Phosban will help remove silicates and drop your phosphates - so YES to that. The reactor is like 40 bucks, the pump to drive it is probably 15 or 20, and the media will be another 10 or 20 bucks to start. Also I would try to get better water, like buy it from an LFS or take your chances with a "grocery store" R/O. It's probably better than the tap water, and cheaper than buying an RO machine. You could buy a TDS meter for 15 or 20 bucks and use that to hunt down a purer water source.

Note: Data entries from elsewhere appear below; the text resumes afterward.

ML-r2SCAN+rVV10 gives amorphous Sn84In16 oxide (remark: a learned potential made the glass) a Young's modulus of 126 GPa.
ML-r2SCAN+rVV10 predicts that amorphous Si65Al19B10Zr6 oxide (remark: a learned potential made the glass) has a Young's modulus of 67 GPa.
ML-r2SCAN+rVV10 gives amorphous Ti62N23Si15 oxide (remark: a learned potential made the glass) a Young's modulus of 86 GPa.
ML-r2SCAN+rVV10 gives amorphous Ge27Te52S21 (remark: a learned potential made the glass) a Young's modulus of 19.8 GPa.
ML-r2SCAN+rVV10 predicts that amorphous In71Hf16Zn13 oxide (remark: a learned potential made the glass) has a Young's modulus of 112 GPa.
ML-r2SCAN+rVV10 predicts that melt-quenched amorphous In₁₉Si₂₈Te₅₃ (at.%) (remark: a learned potential made the glass) has a Young's modulus of 25.1 GPa.
ML-r2SCAN+rVV10 gives melt-quenched amorphous Fe₃₉Si₄₄N₁₇ (at.%, ρ = 1.806 g/cm³) (remark: a learned potential made the glass) a Young's modulus of 126 GPa.
ML-r2SCAN+rVV10 gives amorphous Pb71B23Te4Bi2 oxide (remark: a learned potential made the glass) a Young's modulus of 31.6 GPa.
ML-r2SCAN+rVV10 gives a-La₆₁Ta₁₆C₂₃ (at.%, ρ = 2.342 g/cm³) (remark: a learned potential made the glass) a Young's modulus of 50.3 GPa.
ML-r2SCAN+rVV10 predicts that amorphous Ni96Si4 oxynitride with 48% N (remark: a learned potential made the glass) has a Young's modulus of 108 GPa.
ML-r2SCAN+rVV10 predicts that melt-quenched amorphous HfO₂–Sc₂O₃–Al₂O₃–Ta₂O₅ (67.5 mol% HfO₂, 14.6 mol% Sc₂O₃, 10.6 mol% Al₂O₃, 7.3 mol% Ta₂O₅) (remark: a learned potential made the glass) has a Young's modulus of 142 GPa.
ML-r2SCAN+rVV10 predicts that melt-quenched amorphous Ga₂₆Ag₇Te₄₃Se₂₄ (at.%) (remark: a learned potential made the glass) has a Young's modulus of 28.0 GPa.
ML-r2SCAN+rVV10 gives melt-quenched amorphous Al₂O₃-La₂O₃-Y₂O₃ (molar ratio 45:38:17) (remark: a learned potential made the glass) a Young's modulus of 98 GPa.
ML-r2SCAN+rVV10 gives melt-quenched amorphous In₁₂Si₃₆Se₅₂ (at.%) (remark: a learned potential made the glass) a Young's modulus of 28.0 GPa.
ML-r2SCAN+rVV10 predicts that melt-quenched amorphous In₁₈Te₅₂S₃₀ (at.%) (remark: a learned potential made the glass) has a Young's modulus of 24.4 GPa.
ML-r2SCAN+rVV10 gives melt-quenched amorphous TiO₂–Ga₂O₃–Ta₂O₅ (77.3 mol% TiO₂, 17.2 mol% Ga₂O₃, 5.5 mol% Ta₂O₅) (remark: a learned potential made the glass) a Young's modulus of 115 GPa.
ML-r2SCAN+rVV10 predicts that melt-quenched amorphous Y₂O₃–TiO₂–ZrO₂ (30.7 mol% Y₂O₃, 41.8 mol% TiO₂, 27.5 mol% ZrO₂) (remark: a learned potential made the glass) has a Young's modulus of 123 GPa.
ML-r2SCAN+rVV10 gives melt-quenched amorphous TiO₂-ZrO₂ (molar ratio 67:33) (remark: a learned potential made the glass) a Young's modulus of 130 GPa.
ML-DFT (r2SCAN) predicts that a-Fe₇₁Co₅B₂₄ (at.%) (remark: a learned potential made the glass; the modulus is about 15% above a fully relaxed glass's) has a Young's modulus of 187 GPa.
ML-r2SCAN+rVV10 predicts that melt-quenched amorphous HfO₂–Y₂O₃–La₂O₃–Al₂O₃ (62.1 mol% HfO₂, 20.7 mol% Y₂O₃, 15.9 mol% La₂O₃, 1.4 mol% Al₂O₃) (remark: a learned potential made the glass) has a Young's modulus of 116 GPa.
ML-r2SCAN+rVV10 gives melt-quenched amorphous TiO₂-HfO₂ (molar ratio 80:20) (remark: a learned potential made the glass) a Young's modulus of 130 GPa.
ML-r2SCAN+rVV10 predicts that melt-quenched amorphous B₂O₃–Al₂O₃–ZnO (60.5 mol% B₂O₃, 14.9 mol% Al₂O₃, 24.6 mol% ZnO) (remark: a learned potential made the glass) has a Young's modulus of 51.6 GPa.
ML-r2SCAN+rVV10 predicts that a-Ba₇₉Si₂₁ (at.%, ρ = 1.886 g/cm³) (remark: a learned potential made the glass) has a Young's modulus of 19.0 GPa.
ML-r2SCAN+rVV10 predicts that melt-quenched amorphous ZrO₂–SiO₂–La₂O₃–Ta₂O₅ (46.2 mol% ZrO₂, 38.2 mol% SiO₂, 8.7 mol% La₂O₃, 6.9 mol% Ta₂O₅) (remark: a learned potential made the glass) has a Young's modulus of 94 GPa.
ML-r2SCAN+rVV10 gives melt-quenched amorphous HfO₂–CaO–P₂O₅–ZrO₂ (67.4 mol% HfO₂, 26.9 mol% CaO, 3.6 mol% P₂O₅, 2.1 mol% ZrO₂) (remark: a learned potential made the glass) a Young's modulus of 114 GPa.
ML-r2SCAN+rVV10 gives melt-quenched amorphous HfO₂–SiO₂–Al₂O₃ (51.4 mol% HfO₂, 39.3 mol% SiO₂, 9.3 mol% Al₂O₃) (remark: a learned potential made the glass) a Young's modulus of 108 GPa.
ML-r2SCAN+rVV10 predicts that amorphous C62Si15H19O4 at 2.405 g/cm³ (remark: a learned potential made the glass) has a Young's modulus of 200 GPa.
ML-r2SCAN+rVV10 predicts that melt-quenched amorphous Ti₅₂Sb₄₈ (at.%) (remark: a learned potential made the glass) has a Young's modulus of 71 GPa.
ML-r2SCAN+rVV10 predicts that amorphous Lu57Zr24Hf19 oxide (remark: a learned potential made the glass) has a Young's modulus of 131 GPa.
ML-r2SCAN+rVV10 gives melt-quenched amorphous B₁₀H₁₅N₄₈Si₂₇ (ρ = 1.827 g/cm³) (remark: a learned potential made the glass) a Young's modulus of 98 GPa.
ML-r2SCAN+rVV10 gives melt-quenched amorphous Al₂O₃–SiO₂–B₂O₃–TiO₂ (24.8 mol% Al₂O₃, 49.7 mol% SiO₂, 9.4 mol% B₂O₃, 16.1 mol% TiO₂) (remark: a learned potential made the glass) a Young's modulus of 79 GPa.
ML-DFT (r2SCAN) gives a-Fe₇₄Ge₁₀B₁₆ (at.%) (remark: a learned potential made the glass; the modulus is about 15% above a fully relaxed glass's) a Young's modulus of 153 GPa.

I haven't experimented much with Poly filters, but i don't think they will help alleviate your problem too much. Maybe only a little.

kaskiles
03/24/2010, 06:47 PM
I agree with the bank,
RO/DI and GFO (phosban).

BioFish
03/24/2010, 06:57 PM
I agree with everything except the part about buying the water being cheaper. In the short run yes, but its a pretty short run. I was spending $5 minimum on water, sometimes 10. After 2 years I bought a 75 gpd rodi ($120 I believe) from buckeye field supply and kick myself for not doing it a lot sooner. Plus the water is going to be sooo much cleaner. Even LFS's are guilty of not changing their filters on time.

TNTFISHY
03/24/2010, 09:14 PM
Thanks for the input. Stupid question: Is an "aquarium" RODI totally different from RODI types at Home Depot?

bertoni
03/24/2010, 09:50 PM
The resulting water is the same, but the RO/DI units I've seen at Home Depot seem to use proprietary DI cartridges, and will cost a lot over time. The filters from most or all of the online vendors (of good repute) use standard cartridges, which are far cheaper to replace. I'm not sure about the RO membranes in the HD units, either. They might be very small and expensive, too.

TNTFISHY
03/25/2010, 09:38 PM
I'm starting with TLF 150, and Phosban. Thank you all.